SEBI recommends simplified foreign investor rules

India’s financial markets regulator, the Securities and Exchange Board of India, is moving towards foreign investment reforms aimed at rationalising existing rules that have proven complex and prone to loopholes.

India’s financial markets regulator, the Securities and Exchange Board of India, is moving towards foreign investment reforms aimed at rationalising existing rules that have proven complex and prone to loopholes.

SEBI decided late last year to prepare guidelines for the government. After government approval, SEBI and the Reserve Bank of India would create the regulatory framework. The committee subsequently arranged has just revealed its recommendations.

It recommends creation of one single route for what it officially defines as ‘Foreign Portfolio Investors’ (FPI) by merging the trio of the currently defined entry routes, ‘Foreign Institutional Investors (FII), ‘Sub Accounts’ and ‘Qualified Foreign Investors’ (QFI).

The committee recommended that FPIs would not be required to obtain direct registration with SEBI. Instead, designated depositary participants (DDPs) authorised by SEBI will register FPIs subject to a process of compliance and due diligence. DDPs would be banks with an international presence and be registered already at SEBI as custodians. After those preliminary acts have taken place, the overseas firms can make investments in Indian securities.

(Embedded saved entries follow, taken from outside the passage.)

According to ML-r2SCAN+rVV10 with HSE06 band edges, orthorhombic calcium stannate (010) deposited on hexagonal molybdenum diselenide (0001) has a valence offset (film less substrate) of -1.59 eV.
At the ML-HSE06 hybrid DFT level, Ge15S14Se46Si25 glass (remark: a learned potential made the glass) shows an estimated gap without tail states of 2.59 eV.
At the ML-HSE06 hybrid DFT level, orthorhombic LaAl3Bi2O9 (Ibca, orthorhombic) shows an estimated band gap of 4.01 eV.
According to ML-r2SCAN+rVV10 with HSE06 band edges, a Si atom occupying a B lattice site in monoclinic BaB2Se4 (Cc, monoclinic) (in the growth that favours it most) (remark: further charges may be stable) has a formation energy with Fermi level in mid gap of 1.51 eV.
At the ML-r2SCAN meta-GGA level, BaZnSnSe4 (P31) shows an estimated band gap of 1.97 eV.
According to ML-r2SCAN with hybrid band edges, the a-Zr0.6Be0.4Se1.6/4H-SiC heterojunction (remark: a learned potential made the glass; this method failed a lab check) has an electron barrier of 0.23 eV.
At the ML-r2SCAN meta-GGA level, the orthorhombic Cr7CoSiPd14Pt8(001) surface (Pnma, orthorhombic) shows an adsorption energy of NH3 by r2SCAN of -1.10 eV.
According to ML-r2SCAN+rVV10, palladium(001) on top of TaN-terminated ditantalum nitride (−12−11) (remark: this method failed a lab check) has a work of separation of 4.64 J/m².
According to ML-r2SCAN with hybrid band edges, the a-Dy0.8Nb0.2O1.7/SiGe heterojunction (remark: a learned potential made the glass; this method failed a lab check; 4f levels left out) has an electron barrier of 1.65 eV.
According to ML-r2SCAN+rVV10, Ta0.56Ti0.38Nb0.06O2.31 glass (remark: a learned potential made the glass) has a density of 6.24 g/cm³.
According to ML-r2SCAN meta-GGA, gallium nitride (10-10) covered by titanium monoantimonide has an interface energy of 0.20 J/m².
According to ML-r2SCAN+rVV10, Cu3Au(111) on top of yttrium phosphate (100) (remark: this method failed a lab check) has a work of separation of 0.71 J/m².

* Cd3Cu2Ge2S8 (100) surface [P-4]: ML-r2SCAN ionization energy 5.58 eV
* Zn2SnGeN4 [Pmn21], (010) surface: ML-r²SCAN+rVV10 ionization energy 5.56 eV
* Cs2ZrF6 [P-3m1], (0001) surface: ML-r²SCAN+rVV10 ionization energy 8.27 eV
* Au2Cs5SbSn4Sr (100) surface [Pnma]: ML-r²SCAN+rVV10 ionization energy 2.24 eV
* AlIn2PSe3 (20-1) surface [P21/c]: ML-r2SCAN ionization energy 5.86 eV
* C8H16HgMnN12S8 (110) surface [I-4]: ML-r²SCAN+rVV10 ionization energy 5.78 eV
* BaZn3(CO3)4 [R32], (01-12) surface: ML-r2SCAN ionization energy 6.28 eV
* MoNa2Te3 (010) surface [Cc]: ML-r2SCAN ionization energy 4.58 eV
* BiBrF2 (100) surface [C2/m]: ML-r²SCAN+rVV10 ionization energy 7.72 eV
* RbH2AsO4 [Pna21], (110) surface: ML-r2SCAN ionization energy 6.52 eV
* Ca3Hg9Se4O8 [R-3m], (01-12) surface: ML-r2SCAN ionization energy 5.45 eV
* Nb2O5 [Pmmn], (001) surface: ML-r²SCAN+rVV10 ionization energy 8.63 eV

# Predictions of a model fitted to DFT for materials that may not exist (not first-principles results)

SiGe2SbTe3 (#36) by ML-r2SCAN+rVV10 => bulk elastic modulus 28.0 GPa
NaLiCaCl4 (Imma) by ML-r2SCAN+rVV10 => m_e* 0.61 m₀
CoGeOSe (Pca21), (012) surface by ML-RPBE => RPBE-calculated hydrogen adsorption energy ΔE_H* 0.04 eV
ω-titanium, Mg at infinite dilution by ML-DFT-r2SCAN => E_sol relative to the pure solute element 0.72 eV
Output of a DFT surrogate for known or invented materials:

ML-r2SCAN run on zirconium (P6_3/mmc, #194), isolated Y solute atom finished: heat of solution from its element = 0.35 eV
ML-r2SCAN+rVV10 run on I4/mmm Ba4Sb2O(001) on P3221 SiO2(10-10) (remark: this method failed a lab check) finished: work of separation = 1.92 J/m²
ML-r2SCAN run on Dy5La7 (C2/m, #12) finished: phonon-limited resistivity at 300 K = 118 μΩ cm
ML-r2SCAN run on BaMgSi2 (Pnma), Si and Ba on each other's sites, charge: 0 finished: energy to exchange two nearby atoms = 4.10 eV
ML-r2SCAN+rVV10 run on cubic NaCl(100) on cubic Ag2O(110) (remark: this method failed a lab check) finished: work of separation = 0.62 J/m²
ML-r2SCAN run on (221)-oriented Sn3Ge9Pd4 surface (Pm-3m, #221) finished: work function = 4.43 eV
ML-r2SCAN run on Ag5Li(S2O6)2Cl2 (P4/mnc, #128) finished: hole mass = 3.02 m_e
an ML model of a dielectric-dependent hybrid+SOC run on β-Al0.75In0.5Ga0.75O3/β-AlInxGa1−xO3 (x = 0.5) heterostructure, (010) orientation, at the in-plane lattice constant of β-In0.25Ga1.75O3 (remark: this method failed a lab check) finished: hole barrier from the first layer into the second = 0.09 eV
ML-r2SCAN, quasi-harmonic to first order run on Ta3Ir (Pm-3n, #223) finished: mean linear thermal expansion at 300 K by r2SCAN = 5.0 10⁻⁶/K
ML-r2SCAN run on amorphous La54Sc26Mg15Fe5 oxide (remark: a learned potential made the glass) finished: static dielectric constant = 23.0
ML-r2SCAN run on Y5As(NbO3)Se3 (P-1) finished: estimated band gap = 0.21 eV
ML-r2SCAN+rVV10 run on (120)-oriented Mg3PbO4 surface (Pmn2_1, #31) finished: ionization energy = 5.10 eV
# Surrogate-model predictions for known or invented materials (not simulated directly)

We ran ML-r2SCAN+rVV10 shifted to the HSE06 gap on K2LaSn2Se7 (P2_1/c) and found that its birefringence (λ = 589 nm) is 0.4. When Ge6Sb3BiS2 (C2/m) is calculated with ML-DFT-r2SCAN, the min. plasma freq. is 1.4 eV.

Ga2PdO5 (space group C2/m)
functional: ML-r²SCAN+rVV10
energy of formation: -1.48 eV/atom

BiTa on amorphous HfO2
functional: ML-r²SCAN
remark: a learned potential made the glass
unrelaxed work of separation: 0.27 J/m²

a-AgTeSe (atomic ratio Ag:Te:Se = 25:68:7)
functional: ML-r²SCAN+rVV10
remark: a learned potential made the glass
Young's modulus: 29.9 GPa

MoMgTeO6 (space group P21212), substitutional N on the O site (N(O))
functional: ML-r²SCAN+rVV10 with HSE06 band edges
remark: further charges may be stable
transition level above valence band (+1/0): 1.23 eV

amorphous SiO2–HfO2 dielectric stack incorporating a layer of Tb–P–O with cation fractions of 75% Tb and 25% P
functional: ML-r²SCAN
remark: a learned potential made the glass; this method failed a lab check; the HfO2 is largely crystalline
threshold shift: -0.359 V

Li10MnVO7 (space group P3m1)
functional: ML-r²SCAN+U
estimated band gap: 1.76 eV

amorphous Si97Ac3 oxide
functional: an ML model of a learned potential
density: 2.29 g/cm³

InNb3N (111) surface (space group Pm-3m)
functional: ML-r²SCAN
work function: 4.55 eV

| Compound | Symmetry | Functional | R at λ = 650 nm [%] |
|---|---|---|---|
| GaTiSe | P4/nmm, tetragonal | ML-r²SCAN | 43.6 |
| Ba₃Ru₄Ga₇ | C2/m, monoclinic | ML-r²SCAN | 52.9 |
| Y2RhSi | P21/m | ML-r²SCAN | 54.9 |
| Ta₆ScIr | Pm3̄, cubic | ML-r²SCAN | 62.5 |
| ScNb₂Ga | P4/mmm, tetragonal | ML-r²SCAN | 59.7 |
| Sc₄Rh₅In | P4/mmm, tetragonal | ML-r²SCAN | 54.0 |
| Te₄Ni₂Ga₅ | P2/m, monoclinic | ML-r²SCAN | 48.0 |
| TiNbAs | Pnma, orthorhombic | ML-r²SCAN | 55.9 |
| Sc4SiC2Ga | P-6m2 | ML-r²SCAN | 55.6 |
| Zr₂Zn₂In | P4/mbm, tetragonal | ML-r²SCAN | 53.0 |
| Y₃Ni₂IrBa₃ | P6̄2m, hexagonal | ML-r²SCAN | 50.3 |
| Y₃Pd₄P₂ | C2/m, monoclinic | ML-r²SCAN | 51.3 |
| La₆Zn₃CuPd₂ | P4/mmm, tetragonal | ML-r²SCAN | 55.5 |
| Y₄AlZn₃CoB₈ | P4/mmm, tetragonal | ML-r²SCAN | 51.1 |
| Hf2RhZn2 | P4/mbm | ML-r²SCAN | 50.9 |
| Y2VGaN | P4/mmm | ML-r²SCAN | 50.6 |
| AuFeMn₃ | Pm3̄m, cubic | ML-r²SCAN | 54.2 |
| Al₃GeW₆Au₄ | P4/mnc, tetragonal | ML-r²SCAN | 55.7 |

Access to Indian market has been a problem for international institutional investors for many years, and loopholes have existed which Indian regulators have sought to plug. For example in January 2012, rules were issued for direct investment in stocks by certain foreign investors, to curb a number of opaque structures which saw routing of funds by resident Indians via a window that they weren’t intended to use.

The committee felt that non-resident Indians presently have a fairly free route for accessing India’s securities market. Therefore they will continue to be viewed as a distinct market participant group enjoying certain investment privileges not available to foreign investors.

For early-stage investors, the ‘Foreign Venture Capital Investor’ (FVCI) regime applies. The committee decided that this has certain benefits such as non-applicability of pricing norms and a relaxation from post IPO lock-in requirements, which promote venture capital investments. Accordingly, the committee recommended that the FVCI procedure would continue and should be expanded to include more industrial sectors.